Start of SOURCE DOCUMENT
How to Find What You're Not Looking for

How to Find What You're Not Looking for

Create October 25, 2012 / By Michael Michalko
How to Find What You're Not Looking for
SYNOPSIS

Be prepared for the chance or accidental discovery when brainstorming for ideas.

Whenever we attempt to do something and fail, we end up doing something else. As simplistic as this statement may seem, it is the first principle of creative accident. We may ask ourselves why we have failed to do what we intended, and this is the reasonable, expected thing to do. But the creative accident provokes a different question: What have we done? Answering that question in a novel, unexpected way is the essential creative act. It is not luck but creative insight of the highest order.

Even when people set out to act purposefully and rationally to do something, they wind up doing things they did not intend. John Wesley Hyatt, an Albany printer and mechanic, worked long and hard trying to find a substitute for billiard-ball ivory, then coming into short supply. He invented, instead, celluloid— the first commercially successful plastic.

B.F. Skinner advised people that when you are working on something and find something interesting, drop everything else and study it. In fact, he emphasized this as the first principle of scientific methodology. This is what William Shockley and a multi-discipline Bell labs team did. They were formed to invent the MOS transistor and ended up instead with the junction transistor and the new science of semiconductor physics. These developments eventually led to the MOS transistor and then to the integrated circuit and to new breakthroughs in electronics and computers. William Shockley described it as a process of “creative failure methodology.”
End of SOURCE DOCUMENT
### ACTIVITY
For each of these statements, answer yes or no as to whether it agrees with the text on creative accidents, and quote the words that decide it: (a) the Bell labs team was formed to invent the junction transistor; (b) John Wesley Hyatt was a printer and mechanic; (c) B.F. Skinner advised people to stay with their original work when they find something interesting.
Start of STORED DATA
Relaxed structures: HfMoFe2Sb2

Biaxial strain was applied to HfMoFe2Sb2 in the (0001) plane. Positive strain is tensile. Indices refer to the conventional cell of the ordered crystal (R3m). On the cubic axes of the simpler crystal in which Mo and Hf aren't told apart, (0001) is of the type {111}. The atoms and the rest of the lattice relaxed, so that the only stress is the imposed one.

HfMoFe2Sb2 (R3m), +0.5% biaxial strain in the (0001) plane, relaxed in PBEsol (VASP):
{"group": "R3m", "cell": {"a": 4.208, "c": 20.251}, "sites": [["Fe", "3a", 0, 0, 0.1184], ["Fe", "3a", 0, 0, 0.6289], ["Hf", "3a", 0, 0, 0.4996], ["Mo", "3a", 0, 0, 0.0014], ["Sb", "3a", 0, 0, 0.2511], ["Sb", "3a", 0, 0, 0.7506]]}

HfMoFe2Sb2 (R3m), +1% biaxial strain in the (0001) plane, relaxed in PBEsol (VASP):
{"group": "R3m", "cell": {"a": 4.229, "c": 20.16}, "sites": [["Fe", "3a", 0, 0, 0.1182], ["Fe", "3a", 0, 0, 0.6288], ["Hf", "3a", 0, 0, 0.4995], ["Mo", "3a", 0, 0, 0.0013], ["Sb", "3a", 0, 0, 0.2513], ["Sb", "3a", 0, 0, 0.7509]]}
End of STORED DATA
### REPLY
(a) No: "They were formed to invent the MOS transistor".
(b) Yes: "John Wesley Hyatt, an Albany printer and mechanic".
(c) No: "when you are working on something and find something interesting, drop everything else and study it".